Glad to read about ShardStore, and especially the formal verification, property based testing etc. The previous generation of services were notoriously buggy, a very good example of the usual perils of organic growth (but at least really well designed such that they'd fail "safe", ensuring no data loss, something S3 engineers obsessed about).

9 comments

mjb 1100 days ago

> daily occurrence when you're operating at S3 scale

Yeah! With S3 averaging over 100M requests per second, 1 in a billion happens every ten seconds. And it's not just S3. For example, for Prime Day 2022, DynamoDB peaked at over 105M requests per second (just for the Amazon workload): https://aws.amazon.com/blogs/aws/amazon-prime-day-2022-aws-f...

In the post, Andy also talks about Lightweight Formal Methods and the team's adoption of Rust. When even extremely low probability events are common, we need to invest in multiple layers of tooling and process around correctness.

ignoramous 1100 days ago

James Hamilton, AWS' chief architect, wrote about this phenomena in 2017: At scale, rare events aren't rare; https://news.ycombinator.com/item?id=14038044

jdwithit 1100 days ago

James' posts are always a treat. It's so rare to encounter such plain, straightforward content from someone with a title and responsibilities like his. Without layers of marketing sugar over everything. Dude just wants to post about the cool shit he did on his GeoCities-tier website and I love it.

aborsy 1100 days ago

This phenomenon is just multiplication of the sample size (scale) times a probability (rare).

maweki 1100 days ago

It shows that, however improbable, people do win the lottery.

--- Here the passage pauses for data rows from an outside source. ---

Relaxed structures from a DFT study of an adlayer of MeCp on Al/Sc-terminated Al3Sc(111)

They can include metastable forms and reference structures, such as a clean host or a free molecule. Learned potentials proposed many of the starting structures, and made any amorphous part.

A slab (Al84C36H42Sc28), relaxed in rev-vdW-DF2 with the first 56 atoms held:
190
Lattice="15.3199 0 0 -7.66 13.2674 0 0 0 27.5" pbc="T T F"
Sc 0 0 6
Al 7.66 0 6
Al 2.736 0.948 6
Al 10.396 0.948 6
Sc 5.471 1.895 6
Al 13.131 1.895 6
Al 0.547 2.843 6
Al 8.207 2.843 6
Al 3.283 3.791 6
Sc 10.943 3.791 6
Al -1.641 4.738 6
Al 6.019 4.738 6
Sc 1.094 5.686 6
Al 8.754 5.686 6
Al -3.83 6.634 6
Al 3.83 6.634 6
Al -1.094 7.581 6
Sc 6.566 7.581 6
Al 1.641 8.529 6
Al 9.301 8.529 6
Sc -3.283 9.477 6
Al 4.377 9.477 6
Al -0.547 10.424 6
Al 7.113 10.424 6
Al -5.471 11.372 6
Sc 2.189 11.372 6
Al -2.736 12.32 6
Al 4.924 12.32 6
Al 6.019 0.316 8.364
Al 13.678 0.316 8.364
Al 1.094 1.264 8.364
Sc 8.754 1.264 8.364
Al 3.83 2.211 8.364
Al 11.49 2.211 8.364
Sc -1.094 3.159 8.364
Al 6.566 3.159 8.364
Al 1.641 4.107 8.364
Al 9.301 4.107 8.364
Sc 4.377 5.054 8.364
Al 12.037 5.054 8.364
Al -0.547 6.002 8.364
Al 7.113 6.002 8.364
Al 2.189 6.95 8.364
Sc 9.848 6.95 8.364
Al -2.736 7.897 8.364
Al 4.924 7.897 8.364
Sc 0 8.845 8.364
Al 7.66 8.845 8.364
Al -4.924 9.793 8.364
Al 2.736 9.793 8.364
Al -2.189 10.74 8.364
Sc 5.471 10.74 8.364
Al 0.547 11.688 8.364
Al 8.207 11.688 8.364
Sc -4.377 12.636 8.364
Al 3.283 12.636 8.364
Sc 12.052 0.603 10.7
Sc 2.16 2.548 10.716
Al 12.551 3.472 10.75
Sc 7.638 4.435 10.7
Sc -2.181 6.322 10.679
Al 5.427 6.301 10.729
Al 8.234 7.229 10.728
Sc 3.277 8.214 10.695
Sc 8.776 10.087 10.741
Sc -1.077 12.033 10.725
Al 4.366 0.664 10.844
Al -0.573 1.538 10.788
Al 7.105 1.629 10.798
Al 9.884 2.538 10.772
Al 4.92 3.466 10.8
Al -0.03 4.431 10.844
Al 10.395 5.329 10.842
Al 2.708 5.381 10.805
Al 0.543 7.259 10.824
Al -4.364 8.182 10.841
Al -1.678 9.168 10.781
Al 5.999 9.206 10.751
Al 1.088 10.101 10.846
Al 3.791 11.042 10.787
Al -3.825 11.073 10.833
Al 6.584 11.998 10.847
Al -6.046 12.989 10.802
Al 1.684 12.951 10.825
Al 7.737 0.145 13.001
Al 0.409 2.763 13.028
Sc 6.541 7.571 13.004
Al 13.012 2.031 13.09
Al 8.448 2.937 13.064
Al 3.321 3.843 13.066
Al -1.857 4.673 13.073
Al 5.97 4.846 13.071
Al -1.125 7.643 13.074
Al 9.225 8.386 13.08
Al 1.581 8.499 13.121
Al 7.072 10.347 13.137
Al -0.632 10.353 13.064
Al -5.5 11.518 13.055
Al 4.847 12.198 13.05
Al -2.758 12.401 13.112
Al 2.71 0.941 13.185
Al 10.443 1.107 13.165
Al 11.452 6.486 13.159
Al 3.84 6.636 13.157
Al 4.392 9.459 13.171
Al 8.76 5.667 13.275
Sc -3.421 9.5 13.509
Sc 5.525 1.983 13.595
Sc 1.043 5.634 13.568
Sc 2.093 11.375 13.638
Sc 7.537 13.219 13.736
Sc 10.926 3.858 14.559
H -0.488 3.519 15.443
H 9.26 8.782 15.417
C -5.03 9.137 15.379
C -4.634 10.512 15.433
H 8.099 2.034 15.491
H 6.747 4.336 15.516
C 0.175 4.371 15.547
H -5.312 11.362 15.458
H 13.138 1.469 15.612
C 7.022 2.116 15.583
C 6.301 3.341 15.566
H -0.497 11.222 15.562
C 0.583 11.324 15.637
H 5.095 12.076 15.613
H 8.556 0.274 15.725
C 13.917 0.719 15.721
H 2.188 3.424 15.716
C 1.592 4.333 15.698
C -0.25 5.714 15.704
H -1.28 6.058 15.709
C -3.891 8.353 15.727
C 1.307 12.543 15.716
C 6.049 12.579 15.708
H 4.223 5.792 15.824
H -0.774 8.571 15.84
C -3.261 10.548 15.817
C 6.109 1.068 15.88
C 4.944 3.034 15.862
H -3.894 7.278 15.857
H 4.637 9.664 15.913
H 7.041 9.768 15.859
C 1.509 10.27 15.869
C -0.037 0.949 16.037
H 4.157 3.759 16.017
C 2.046 5.653 15.995
C 0.907 6.489 15.977
C -2.815 9.219 16.032
H 1.266 9.22 15.956
H -2.691 11.446 16.045
C 2.663 12.23 15.986
H 6.363 0.027 16.053
C 4.827 1.642 16.079
H 8.979 6.512 16.078
C 2.786 10.82 16.124
C 7.264 11.934 16.077
H 0.44 1.907 16.205
C -7.09 12.953 16.244
H 3.438 12.96 16.196
H 2.699 1.386 16.278
H 0.922 7.534 16.255
H -4.026 13.15 16.378
C 3.393 6.099 16.478
H 3.428 7.194 16.537
C 3.636 0.947 16.643
C -1.507 8.807 16.623
C 7.405 10.527 16.574
H -6.082 12.793 16.608
C 11.024 2.707 16.748
H 13.18 3.318 16.729
C 12.129 3.591 16.709
C 11.625 4.918 16.741
C 3.952 10.061 16.683
H 11.067 1.622 16.789
C 9.846 3.496 16.809
C 10.206 4.867 16.82
H -3.081 5.811 16.808
H 8.448 10.299 16.823
H 8.832 3.13 16.936
C 9.249 6.007 17.021
H -1.086 9.605 17.25
H -1.627 7.91 17.25
H 3.595 9.206 17.274
H 4.542 10.702 17.353
H 8.312 5.639 17.467
H 3.594 5.698 17.486
H 6.818 10.405 17.499
H 3.635 1.02 17.745
H 9.671 6.767 17.695

A slab (Al84C36H42Sc28), relaxed in rev-vdW-DF2 with the first 56 atoms held:
190
Lattice="15.3199 0 0 -7.66 13.2674 0 0 0 27.5" pbc="T T F"
Sc 0 0 6
Al 7.66 0 6
Al 2.736 0.948 6
Al 10.396 0.948 6
Sc 5.471 1.895 6
Al 13.131 1.895 6
Al 0.547 2.843 6
Al 8.207 2.843 6
Al 3.283 3.791 6
Sc 10.943 3.791 6
Al -1.641 4.738 6
Al 6.019 4.738 6
Sc 1.094 5.686 6
Al 8.754 5.686 6
Al -3.83 6.634 6
Al 3.83 6.634 6
Al -1.094 7.581 6
Sc 6.566 7.581 6
Al 1.641 8.529 6
Al 9.301 8.529 6
Sc -3.283 9.477 6
Al 4.377 9.477 6
Al -0.547 10.424 6
Al 7.113 10.424 6
Al -5.471 11.372 6
Sc 2.189 11.372 6
Al -2.736 12.32 6
Al 4.924 12.32 6
Al 6.019 0.316 8.364
Al 13.678 0.316 8.364
Al 1.094 1.264 8.364
Sc 8.754 1.264 8.364
Al 3.83 2.211 8.364
Al 11.49 2.211 8.364
Sc -1.094 3.159 8.364
Al 6.566 3.159 8.364
Al 1.641 4.107 8.364
Al 9.301 4.107 8.364
Sc 4.377 5.054 8.364
Al 12.037 5.054 8.364
Al -0.547 6.002 8.364
Al 7.113 6.002 8.364
Al 2.189 6.95 8.364
Sc 9.848 6.95 8.364
Al -2.736 7.897 8.364
Al 4.924 7.897 8.364
Sc 0 8.845 8.364
Al 7.66 8.845 8.364
Al -4.924 9.793 8.364
Al 2.736 9.793 8.364
Al -2.189 10.74 8.364
Sc 5.471 10.74 8.364
Al 0.547 11.688 8.364
Al 8.207 11.688 8.364
Sc -4.377 12.636 8.364
Al 3.283 12.636 8.364
Sc 12.04 0.612 10.682
Sc 2.182 2.547 10.703
Sc 7.636 4.445 10.69
Sc -2.16 6.3 10.709
Al 5.425 6.3 10.745
Al 8.232 7.23 10.727
Sc 3.291 8.238 10.7
Sc 8.781 10.06 10.716
Sc -1.092 12.044 10.722
Al -6.055 12.968 10.747
Al 4.363 0.668 10.822
Al 7.105 1.635 10.798
Al 9.852 2.568 10.761
Al 12.548 3.43 10.818
Al 4.916 3.477 10.81
Al 10.405 5.33 10.833
Al 2.704 5.395 10.806
Al 0.555 7.269 10.836
Al -4.351 8.175 10.84
Al -1.667 9.189 10.781
Al 6.022 9.226 10.766
Al 1.096 10.126 10.834
Al -3.846 11.048 10.801
Al 3.843 11.078 10.85
Al 6.617 12.011 10.821
Al 1.681 12.961 10.818
Al -0.566 1.545 10.852
Al -0.016 4.394 10.896
Al 7.745 0.142 13.003
Al 10.459 1.216 13.047
Sc 6.56 7.582 13.018
Al -1.121 7.702 13.03
Al -5.604 11.52 13.046
Al -2.827 12.335 13.036
Al 2.597 0.884 13.091
Al 8.361 2.927 13.142
Al 3.28 3.898 13.076
Al -1.829 4.588 13.108
Al 5.981 4.819 13.084
Al 9.238 8.378 13.066
Al 1.608 8.581 13.116
Al 4.452 9.494 13.149
Al -0.563 10.408 13.115
Al 5.122 12.357 13.115
Al 0.489 2.695 13.16
Al 11.476 6.445 13.154
Al 3.852 6.649 13.168
Al 13.132 1.867 13.32
Al 8.772 5.661 13.252
Al 7.141 10.439 13.258
Sc 5.463 1.928 13.529
Sc -3.404 9.504 13.483
Sc 1.011 5.702 13.572
Sc 2.223 11.451 13.561
Sc -7.642 13.247 14.456
Sc 10.925 3.845 14.573
H 9.529 8.244 15.432
C -4.881 8.84 15.374
C -4.832 10.264 15.39
H -5.703 10.912 15.364
H 9.278 0.67 15.515
H -1.409 6.645 15.482
H -0.854 4.009 15.574
C -0.13 4.816 15.62
C -0.417 6.206 15.564
C 3.271 12.444 15.633
C 1.923 12.899 15.585
H 4.148 13.086 15.592
H 3.465 0.615 15.678
C 5.705 0.684 15.689
C 4.38 1.198 15.679
C -3.579 8.37 15.732
H -1.668 12.905 15.709
C 6.596 1.782 15.801
C 4.468 2.611 15.764
H 7.347 4.524 15.797
C 0.798 6.905 15.814
H 5.345 10.46 15.822
C -3.517 10.653 15.762
C 1.077 11.778 15.783
H 7.67 1.71 15.921
C 5.84 2.982 15.862
H 3.635 3.301 15.857
C 1.256 4.674 15.898
H 5.693 5.138 15.948
H 3.827 6.834 15.914
H -3.327 7.33 15.908
H 0.893 7.977 15.925
H -0.596 9.513 15.862
C 3.263 11.044 15.913
H -0.004 11.797 15.872
C -2.751 9.485 16.011
C 1.908 10.645 15.975
H -3.199 11.669 15.979
H 1.757 3.734 16.095
C 1.829 5.964 16.055
H 8.662 6.3 16.216
H 4.224 9.137 16.212
H 1.58 9.647 16.247
C 6.367 4.326 16.253
H 7.535 9.959 16.313
C 4.419 10.209 16.358
C 0.887 0.979 16.543
H 1.555 1.83 16.473
H 14.173 1.897 16.537
C -0.526 1.014 16.595
C 3.181 6.277 16.615
C -1.388 9.449 16.623
C 10.939 2.663 16.738
H -5.352 12.533 16.743
C -6.375 12.89 16.66
C 6.667 12.949 16.738
H 10.966 1.578 16.753
H 8.753 3.119 16.837
H 13.099 3.236 16.818
C 9.775 3.476 16.769
C 12.059 3.525 16.756
C 10.169 4.842 16.832
C 11.588 4.859 16.803
C 7.789 12.079 16.803
H 3.712 5.359 16.896
H -3.1 5.735 16.917
H 5.634 12.65 16.88
C 9.281 6.025 17.088
H -1.234 8.517 17.187
C 7.77 10.62 17.166
H 6.489 4.382 17.35
H -1.254 10.292 17.318
H 9.88 6.903 17.365
H 4.601 10.371 17.436
H 3.078 6.892 17.525
H 8.745 10.307 17.564
H 8.592 5.814 17.921
H 7.014 10.43 17.942

A slab (Al84C42H49Sc28), relaxed in rev-vdW-DF2 with the first 56 atoms held:
203
Lattice="15.3199 0 0 -7.66 13.2674 0 0 0 27.5" pbc="T T F"
Sc 0 0 6
Al 7.66 0 6
Al 2.736 0.948 6
Al 10.396 0.948 6
Sc 5.471 1.895 6
Al 13.131 1.895 6
Al 0.547 2.843 6
Al 8.207 2.843 6
Al 3.283 3.791 6
Sc 10.943 3.791 6
Al -1.641 4.738 6
Al 6.019 4.738 6
Sc 1.094 5.686 6
Al 8.754 5.686 6
Al -3.83 6.634 6
Al 3.83 6.634 6
Al -1.094 7.581 6
Sc 6.566 7.581 6
Al 1.641 8.529 6
Al 9.301 8.529 6
Sc -3.283 9.477 6
Al 4.377 9.477 6
Al -0.547 10.424 6
Al 7.113 10.424 6
Al -5.471 11.372 6
Sc 2.189 11.372 6
Al -2.736 12.32 6
Al 4.924 12.32 6
Al 6.019 0.316 8.364
Al 13.678 0.316 8.364
Al 1.094 1.264 8.364
Sc 8.754 1.264 8.364
Al 3.83 2.211 8.364
Al 11.49 2.211 8.364
Sc -1.094 3.159 8.364
Al 6.566 3.159 8.364
Al 1.641 4.107 8.364
Al 9.301 4.107 8.364
Sc 4.377 5.054 8.364
Al 12.037 5.054 8.364
Al -0.547 6.002 8.364
Al 7.113 6.002 8.364
Al 2.189 6.95 8.364
Sc 9.848 6.95 8.364
Al -2.736 7.897 8.364
Al 4.924 7.897 8.364
Sc 0 8.845 8.364
Al 7.66 8.845 8.364
Al -4.924 9.793 8.364
Al 2.736 9.793 8.364
Al -2.189 10.74 8.364
Sc 5.471 10.74 8.364
Al 0.547 11.688 8.364
Al 8.207 11.688 8.364
Sc -4.377 12.636 8.364
Al 3.283 12.636 8.364
Sc 12.084 0.594 10.691
Sc 2.188 2.549 10.691
Al 12.552 3.482 10.734
Sc 7.655 4.411 10.698
Sc -2.197 6.327 10.696
Sc 3.261 8.211 10.669
Al -1.712 9.185 10.714
Sc 8.793 10.105 10.729
Sc -1.06 12.042 10.72
Al -0.548 1.588 10.816
Al 7.09 1.639 10.789
Al 9.897 2.536 10.789
Al -0.014 4.435 10.829
Al 2.727 5.392 10.81
Al 5.471 6.355 10.753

It's good to be reminded of that, if you've been trained for years, not to play the lottery because you personally won't ever win.

In this case, the Cloud vendor is the lottery organizer and they indeed need to plan for people winning.

da39a3ee 1100 days ago

I agree with what I think is your sentiment -- that people seem to be treating this as if it's some sort of profound insight that you only get if you work at a very senior level in engineering for major US cloud providers, when it's in fact blindingly obvious!

Twirrim 1098 days ago

> that people seem to be treating this as if it's some sort of profound insight that you only get if you work at a very senior level in engineering for major US cloud providers, when it's in fact blindingly obvious!

I don't mean to imply it's a profound insight, and the discussions I had in AWS were never in those terms. It's just that when you're designing and building things that are going to operate at that scale, you have to very seriously consider the improbable.

What's more difficult is actually knowing what needs to be considered. e.g. prior to working at AWS, I don't think I'd have even considered "NIC corrupts packet, in such a way it gets to the OS mangled" as something that would be worth handling. Yet S3 and similar scale services see that and other improbable events so regularly that they actually have to consciously design for it, everywhere.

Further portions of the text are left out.